During the war known as the Rough Wooing, Railton was Treasurer of the Wars in the North (1549–1551). Railton was the accountant and courier of large sums of money for the English garrisons in Scotland. In August 1549, he wrote to the Earl of Rutland that he was unable to cross the flooded Tweed at Wark with his tired horses to bring money to the camp at Stichill.
In 1552, Railton requested a licence to eat meat on fast days as he was ill from a "sore ague" contracted at Chichester. He attended the funeral of Edward VI with the other clerks including William Honnyng.
Railton was a Marian exile in Frankfurt during Mary's reign. He wrote from Basel to William Petre, Mary's secretary, on 19 November 1554, apologising for his absence due to illness which left him unable to travel.
On his return to England, Railton was posted to Berwick-on-Tweed to work as Sadler's secretary. During the crisis of the Scottish Reformation, he deciphered coded letters, and was a correspondent of John Knox. He was involved in negotiations with the Duke of Châtellerault, one of the Protestant leaders in Scotland.
The English ambassador Nicholas Throckmorton in Paris and the diplomat Thomas Randolph organised the rescue and secret journey of Châtellerault's son, the Earl of Arran, from France to Scotland via Switzerland. James Croft sent Railton to meet the Earl, who was travelling under the alias Monsieur Beaufort, at Alnwick. Randolph, who used an alias Barnaby, wrote from Hamilton to Sadler at Berwick in cipher, with a pleasantry referring to their codework "desiring no less pleasure to Mr Railton in deciphering his own new invented orthography than I have in writing of it". William Cecil asked Sadler to tell Railton to keep the ciphered letters short and "write no more than needeth" to save labour reading them.
In the same month, October 1559, Knox wrote to Railton describing the inception of his The History of the Reformation in Scotland. He also wrote to describe a silver gilt seal and a "trim staff" or sceptre sent to Scotland for Mary of Guise, Regent of Scotland. It was engraved with disputed heraldry that asserted the claim of Mary, Queen of Scots, to the throne of England.
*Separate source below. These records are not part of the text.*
Calculated properties

Al2BaO6Zr (space group #121)
functional: rigid-ion Morse (force field)
volume per atom: 11 Å^3/atom

α-quartz GeO2
functional: PW91
volume per atom: 14 Å^3/atom
observed: volume = 13.54 Å³/atom (298 K, diffraction)

Heusler MnRh2Sn (space group #225)
functional: MACE-MPA-0 (machine-learned potential)
volume per atom: 16 Å^3/atom
observed: volume = 15.20 Å³/atom (diffraction)

Co3Cu3Pt2 (space group #99), biaxial ε_∥ = -1%, (001) plane
functional: EAM (force field)
volume per atom: 12 Å^3/atom

BaPbSe6V2 (space group #187)
functional: PET-OMat-S (machine-learned potential)
volume per atom: 25 Å^3/atom

MnTe (space group P63/mmc), +1% biaxial strain in the (11-20) plane
functional: PBEsol
volume per atom: 22 Å^3/atom
observed: unstrained MnTe (P63/mmc): volume = 24.89 Å³/atom (diffraction)

Si5Ge3Sn2 (space group R3m)
functional: LDA
volume per atom: 22 Å^3/atom

GaH6K2Li (space group #225), pressurized to 3 GPa
functional: PET-OMAD-S (machine-learned potential)
volume per atom: 11 Å^3/atom

NbPb2Se6Ti (space group #164)
functional: PET-OMAD-S (machine-learned potential)
volume per atom: 24 Å^3/atom

AlBNAs (space group R3m), at 2 GPa
functional: SevenNet-0 (machine-learned potential)
volume per atom: 13 Å^3/atom

AuGa2 (space group #164)
functional: r²SCAN
volume per atom: 18 Å^3/atom
observed: AuGa2 (Fm-3m): volume = 18.57 Å³/atom (diffraction)

MnFePtNi9 (space group Amm2), +1.5% uniaxial strain along [100]
functional: PET-OMat-S (machine-learned potential)
volume per atom: 12 Å^3/atom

First-principles data

We ran r2SCAN on dilute-limit Na incorporation in B2 FeTi and found that its heat of solution of Na on Ti's site is 3.83 eV, its heat of solution of Na on Ti's site at saturation is 3.83 eV, its change of volume by one atom of Na on Ti's site is 2.0 Å³ and its binding energy of Na on Ti's site with a vacancy is 0.09 eV.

Simulation summary

With r2SCAN, we obtain for cubic Al7 Au1 Sc8 (space group Fd-3m, no. 227) (far pair) a shortest distance between the two Au atoms of 5.857 Å.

DFT results

Crystal	Space group	System	Functional	Remark	E_vac − E_F [eV]	measured
(110) L21 NbNi₂Al surface	-	d_slab = 6.3 Å	r²SCAN	-	4.32	-
MoTe2	-	sheet	revPBE	-	4.31	-
FeB-type TiSi	Pnma	(100) surface, 9.8 Å film	LDA	-	3.28	-
(010) BiSbSeTe₂ surface	Cm, monoclinic	d_slab = 6.4 Å	WC	-	4.38	-
(110) TiWRu₂ surface	P4/mmm, tetragonal	d_slab = 12.5 Å	LDA	-	4.83	-
(101̄0) CoAl surface	R3̄m, rhombohedral	d_slab = 4.6 Å	revPBE	-	3.98	-
(110) CsCl-type SiCo surface	Pm3̄m, cubic	d_slab = 13.8 Å	r²SCAN	doubtful	4.84	SiCo (P213): work function = 4.87 eV (polycrystal)
(111) RhAl₃ surface	Pm3̄m, cubic	d_slab = 4.4 Å	GGA-PBE	-	4.75	-
MoPI	P6₃mc, hexagonal	2D sheet, 1-layer-thick film	r²SCAN+D3(BJ)	doubtful	3.39	-
(100) RhPd₂ surface	C2/m, monoclinic	d_slab = 20.2 Å	GGA-PBE	-	5.25	-
ZnSnSb₂	-	(001)-oriented film, with a thickness of about 14 Å	HSE	doubtful: this k-mesh is coarse for a metal	4.68	-
MgFeF4	Cmmm	(100) surface, 10.0 Å film	r²SCAN	-	5.06	-
(010) PtAuSn₈ surface	C222, orthorhombic	d_slab = 5.9 Å	r²SCAN	-	4.06	-
(010) Ti₂CN surface	C2/m, monoclinic	d_slab = 6.0 Å	r²SCAN	-	3.58	-
(100) PdNiGe₂ surface	Pmn2₁, orthorhombic	d_slab = 3.5 Å	GGA-PBEsol	-	4.85	-
(111) Rb₂SbBr₆ surface	Fm3̄m, cubic	d_slab = 12.3 Å	GGA-PBEsol	doubtful: the k-mesh, or the interpolation on it, may be too coarse	5.43	-
(010) Cu₃Al surface	P2₁/m, monoclinic	d_slab = 4.0 Å	PBE+D3	-	4.40	-
NbC	-	(001)-oriented film, with a thickness of about 9 Å	GGA-PBE	-	3.68	-
(111) Pd surface	Fm3̄m, cubic	d_slab = 18.2 Å	GGA-PBE	-	5.22	work function = 5.67 eV ((111) face, from a review of measurements)
Ti3Nb3Bi2	R32	(10-10) surface, 6.5 Å film	r²SCAN	-	3.67	-
ZrNiGe2	Pmn21	(100) surface, 5.9 Å film	GGA-PBEsol	-	4.24	-
(110) RuNi surface	P4/mmm, tetragonal	d_slab = 16.5 Å	GGA-PBEsol	-	5.00	-
TaSn₂S₃Se₃	-	2D sheet	GGA-PBEsol	doubtful	5.48	-
(110) tetragonal WSi₂ surface	-	d_slab = 11.3 Å	GGA-PBE	-	4.29	WSi2 (I4/mmm): work function = 4.7 eV (approximate mid-value of reported values)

Pd5AlI2 (I4/mmm)
functional: r2SCAN+rVV10
net magnetic moment: 0.00 μB/atom

ScTaS4 (P2)
functional: r2SCAN+rVV10, harmonic
lowest optical phonon at Γ (negative if imaginary) by r2SCAN: 90 cm⁻¹
highest phonon at Γ without the LO shift by r2SCAN: 378 cm⁻¹
lowest phonon among the waves that double the cell (negative if imaginary) by r2SCAN: -22 cm⁻¹
most imaginary phonon (negative, or 0 if there is none) by r2SCAN: -22 cm⁻¹
top of the phonon spectrum by r2SCAN: 398 cm⁻¹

cubic AlRhLi2 [F-43m, #216], +1.2% uniaxial deformation along [110] | vdW-DF | DOS near E_F (about ±0.2 eV) 0.350 states/eV per atom | mean Fermi velocity ⟨v_F⟩ 7.455 10⁵ m/s | strain energy 0.755 meV per atom | stress along the uniaxial loading direction (positive for tension) 1.292 GPa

The heraldry was also displayed in various locations in France and observed by Throckmorton and his colleagues on their dinner plates during a royal banquet. Michel de Seure, the French ambassador in London, wrote to Mary of Guise about the friction caused by the controversial heraldry.
Gregory Railton died in 1561. Nicholas Throckmorton recommended John Somers for his position as Clerk of the Signet.